**TASK DIRECTIONS**
Which Linux kernel version was used to test the driver-building procedure on the Real-time Ethernet Switch page?

**SELECTED PASSAGE**

RealTimeSwitch

Table of Contents Real-time Ethernet Switch Project summary Download Installation Project Contents Building and Loading the driver Building and installing the software utilities System Overview Network Code Language The Network Code Processor The Network Code Switch Memory Map System Usage Software utilities Examples Ongoing Work Further Information

Real-time Ethernet Switch

The Network Code Switch (NCS) is a synthesizable Ethernet switch featuring dedicated time-triggered mechanisms to guarantee bounded switching delays, enabling hard-real time communication between the nodes connected to it. The system offers two operational modes: the soft-mode, which operates the system as a generic Ethernet switch using a best-effort approach, and the hard-mode, which perform packets transactions using a time-triggered approach based on Network Code schedules. The executed schedules can change the operational mode of each port at runtime, so both type of traffics (best-effort and real-time) can coexist in the same network.

The system is based on the Reference Ethernet Switch included in the NetFPGA base package, and uses multiple instances of the Network Code Processor (NCP) to achieve the time driven communication through the execution of flexible and verifiable Network Code schedules.

Project summary

Status :

Released

Version :

2.0

Authors :

Gonzalo Carvajal, Sebastian Fischmeister and Robert Trasumuth.

Download

Download the Network Code Switch implementation tarball NCS_project.tar.gz

Installation

There are two videos summarizing the setup procedure from unpacking the board to the driver and utilities installation on a desktop machine running Ubuntu.

Installing the hardware: http://www.youtube.com/watch?v=-VuAycE-bAM
Installing the framework: http://www.youtube.com/watch?v=Ilyr4tIxPdQ&feature=related

The following guide presents a more detailed description in case you find any problem following the videos.

Copy the tarball NCS_project.tar.gz in the folder of your preference and extract it using the command: tar xzvf NCS_project.tar.gz

Once uncompressed, you should see the following directory structure inside the targeted folder:

your_directory/ docs/ nc-langspec/ netfpga/ quickguide/ hardware/ bin/ src/ software/ driver/ common/ kernel/ utilities/ bin/ examples/ src/

Project Contents

The three main directories inside the project folder are:

Doc folder: contains some documentation. It includes a quickguide for the installation and basic usage of the system, some documentation about the design of the general NetFPGA architecture, and the Network Code Language Specification document with formalities and definitions for the programming language to implement communication schedules.
Hardware folder: contains all the files related to the hardware design. You will find the following subfolders:

- bin: contains the bit file to program the Virtex2 chip on the NetFPGA board.
- src: contains the project files and HDL sources for the system. You will need the Xilinx ISE Foundation 10.1.3 tools to open and modify the project files, and regenerate the .bit file.

Software folder: high level tools necessary to set, configure and debug the system functionality. You will find the following subfolders:

- driver: a slightly modified version of the original NetFPGA driver provided in the base package which runs in Ubuntu 10.04.
- utilities: software tools for accessing the board internal registers from the workstation to program, set, and debug the system functionality.

Building and Loading the driver

To build the driver you will need standard development tools such as the GNU compiler (gcc) and GNU Make Tool (make). These tools are usually included in most Linux distributions. The following procedure was tested using the Linux kernel version 2.6.32, the newer version packed with Ubuntu 10.04 by the time. The compatibility with previous kernel versions is implemented but not yet tested. Please let us know if you face problems when compiling the driver using an older kernel version.

**EXTRACTED MATERIAL**
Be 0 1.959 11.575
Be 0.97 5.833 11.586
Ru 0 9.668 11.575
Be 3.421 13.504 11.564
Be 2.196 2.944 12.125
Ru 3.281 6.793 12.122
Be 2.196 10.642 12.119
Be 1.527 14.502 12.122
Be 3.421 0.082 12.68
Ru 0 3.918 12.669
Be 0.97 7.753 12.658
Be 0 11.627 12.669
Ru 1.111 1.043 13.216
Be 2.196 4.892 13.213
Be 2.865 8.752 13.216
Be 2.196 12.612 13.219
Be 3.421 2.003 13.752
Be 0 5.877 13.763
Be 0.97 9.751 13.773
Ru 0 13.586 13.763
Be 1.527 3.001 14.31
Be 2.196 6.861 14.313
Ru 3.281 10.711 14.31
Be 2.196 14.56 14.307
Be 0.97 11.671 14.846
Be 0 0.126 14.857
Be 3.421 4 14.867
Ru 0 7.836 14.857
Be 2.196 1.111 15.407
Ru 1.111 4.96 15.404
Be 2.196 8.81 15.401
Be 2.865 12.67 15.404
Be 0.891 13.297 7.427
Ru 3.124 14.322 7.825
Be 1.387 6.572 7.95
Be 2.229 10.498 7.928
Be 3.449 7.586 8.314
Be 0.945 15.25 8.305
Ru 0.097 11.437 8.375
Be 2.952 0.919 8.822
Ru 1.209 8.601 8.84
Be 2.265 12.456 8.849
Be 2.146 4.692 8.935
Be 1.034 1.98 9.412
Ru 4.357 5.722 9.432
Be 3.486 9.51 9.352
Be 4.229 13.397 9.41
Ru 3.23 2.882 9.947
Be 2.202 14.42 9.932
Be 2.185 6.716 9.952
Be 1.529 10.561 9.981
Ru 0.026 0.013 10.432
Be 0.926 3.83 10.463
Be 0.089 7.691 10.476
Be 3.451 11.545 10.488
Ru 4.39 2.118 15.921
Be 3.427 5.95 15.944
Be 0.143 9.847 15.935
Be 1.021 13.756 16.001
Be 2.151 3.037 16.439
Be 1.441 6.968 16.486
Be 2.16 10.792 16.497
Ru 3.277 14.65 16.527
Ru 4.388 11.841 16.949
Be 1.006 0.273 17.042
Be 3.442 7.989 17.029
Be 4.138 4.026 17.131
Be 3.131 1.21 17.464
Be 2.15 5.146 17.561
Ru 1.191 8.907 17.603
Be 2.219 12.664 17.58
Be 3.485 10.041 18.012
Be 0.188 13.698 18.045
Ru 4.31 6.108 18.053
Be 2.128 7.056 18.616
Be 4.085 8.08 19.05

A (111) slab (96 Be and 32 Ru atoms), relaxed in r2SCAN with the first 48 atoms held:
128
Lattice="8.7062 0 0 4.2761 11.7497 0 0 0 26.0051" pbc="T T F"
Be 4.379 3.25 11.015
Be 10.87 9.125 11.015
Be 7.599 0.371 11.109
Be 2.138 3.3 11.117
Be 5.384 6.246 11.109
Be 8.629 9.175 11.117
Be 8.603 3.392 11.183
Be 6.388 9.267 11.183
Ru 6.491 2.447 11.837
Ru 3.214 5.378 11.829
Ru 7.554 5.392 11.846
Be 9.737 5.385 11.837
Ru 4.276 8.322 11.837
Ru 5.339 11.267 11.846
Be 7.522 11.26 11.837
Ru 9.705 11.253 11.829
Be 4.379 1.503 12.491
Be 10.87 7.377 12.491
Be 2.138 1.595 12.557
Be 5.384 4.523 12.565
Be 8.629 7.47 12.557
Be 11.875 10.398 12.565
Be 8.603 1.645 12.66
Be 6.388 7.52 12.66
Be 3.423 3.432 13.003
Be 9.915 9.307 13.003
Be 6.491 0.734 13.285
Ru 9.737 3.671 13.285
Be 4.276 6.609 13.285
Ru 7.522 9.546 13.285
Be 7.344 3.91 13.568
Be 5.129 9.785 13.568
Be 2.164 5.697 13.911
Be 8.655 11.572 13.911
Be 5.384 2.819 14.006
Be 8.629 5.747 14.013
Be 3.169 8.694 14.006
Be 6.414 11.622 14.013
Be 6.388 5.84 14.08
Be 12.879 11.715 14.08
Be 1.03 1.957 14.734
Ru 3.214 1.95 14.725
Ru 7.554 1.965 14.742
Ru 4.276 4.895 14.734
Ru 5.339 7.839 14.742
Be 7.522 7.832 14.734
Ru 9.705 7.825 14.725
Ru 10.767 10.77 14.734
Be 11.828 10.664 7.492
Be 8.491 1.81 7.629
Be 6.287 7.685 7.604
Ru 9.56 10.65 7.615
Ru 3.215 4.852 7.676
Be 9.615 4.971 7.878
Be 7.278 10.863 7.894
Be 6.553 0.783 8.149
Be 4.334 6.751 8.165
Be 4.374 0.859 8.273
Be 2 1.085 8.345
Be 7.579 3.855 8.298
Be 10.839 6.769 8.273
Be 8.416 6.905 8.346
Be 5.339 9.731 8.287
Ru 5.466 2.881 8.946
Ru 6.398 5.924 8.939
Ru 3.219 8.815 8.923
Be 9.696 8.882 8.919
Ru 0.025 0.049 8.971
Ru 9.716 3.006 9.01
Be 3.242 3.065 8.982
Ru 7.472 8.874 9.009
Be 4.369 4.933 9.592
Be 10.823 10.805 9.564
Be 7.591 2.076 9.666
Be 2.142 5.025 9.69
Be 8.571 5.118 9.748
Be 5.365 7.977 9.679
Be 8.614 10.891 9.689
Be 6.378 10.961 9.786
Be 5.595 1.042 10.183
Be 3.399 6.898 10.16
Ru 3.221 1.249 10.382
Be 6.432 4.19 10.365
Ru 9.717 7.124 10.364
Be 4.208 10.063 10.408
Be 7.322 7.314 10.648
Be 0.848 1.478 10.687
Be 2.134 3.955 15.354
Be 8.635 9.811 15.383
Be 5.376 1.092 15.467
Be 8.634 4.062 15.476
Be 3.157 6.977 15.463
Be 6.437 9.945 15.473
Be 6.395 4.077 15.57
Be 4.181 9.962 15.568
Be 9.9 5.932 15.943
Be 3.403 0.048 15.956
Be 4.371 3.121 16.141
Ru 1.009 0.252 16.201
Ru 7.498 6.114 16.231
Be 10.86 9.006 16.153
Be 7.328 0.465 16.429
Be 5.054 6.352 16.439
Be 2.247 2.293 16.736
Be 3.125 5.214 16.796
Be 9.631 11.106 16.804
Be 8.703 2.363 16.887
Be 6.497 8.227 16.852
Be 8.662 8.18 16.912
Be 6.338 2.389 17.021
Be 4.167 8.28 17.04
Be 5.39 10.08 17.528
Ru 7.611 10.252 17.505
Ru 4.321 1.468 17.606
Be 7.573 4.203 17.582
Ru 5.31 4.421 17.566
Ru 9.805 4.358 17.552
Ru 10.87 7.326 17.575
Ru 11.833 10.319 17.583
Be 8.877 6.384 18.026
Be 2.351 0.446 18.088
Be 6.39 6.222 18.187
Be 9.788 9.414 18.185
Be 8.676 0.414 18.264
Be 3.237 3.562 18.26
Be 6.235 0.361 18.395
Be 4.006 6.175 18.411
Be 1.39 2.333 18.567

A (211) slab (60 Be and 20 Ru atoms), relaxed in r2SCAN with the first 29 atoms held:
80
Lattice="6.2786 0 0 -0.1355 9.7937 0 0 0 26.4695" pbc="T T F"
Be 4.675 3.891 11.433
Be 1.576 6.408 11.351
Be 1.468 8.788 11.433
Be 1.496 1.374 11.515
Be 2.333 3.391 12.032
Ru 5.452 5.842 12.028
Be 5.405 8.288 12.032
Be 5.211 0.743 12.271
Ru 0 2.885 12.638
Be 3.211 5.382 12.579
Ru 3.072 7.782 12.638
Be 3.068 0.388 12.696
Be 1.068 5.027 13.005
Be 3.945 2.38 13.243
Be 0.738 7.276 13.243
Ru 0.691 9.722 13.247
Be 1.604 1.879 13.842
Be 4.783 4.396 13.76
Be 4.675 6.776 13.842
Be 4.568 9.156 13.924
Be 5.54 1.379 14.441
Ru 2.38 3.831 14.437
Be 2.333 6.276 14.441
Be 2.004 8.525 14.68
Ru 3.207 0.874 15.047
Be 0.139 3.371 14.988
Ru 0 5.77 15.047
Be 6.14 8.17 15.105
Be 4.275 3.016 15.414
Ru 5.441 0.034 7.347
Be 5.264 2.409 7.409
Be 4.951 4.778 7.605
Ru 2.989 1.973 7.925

**EXPECTED ANSWER**
Linux kernel version 2.6.32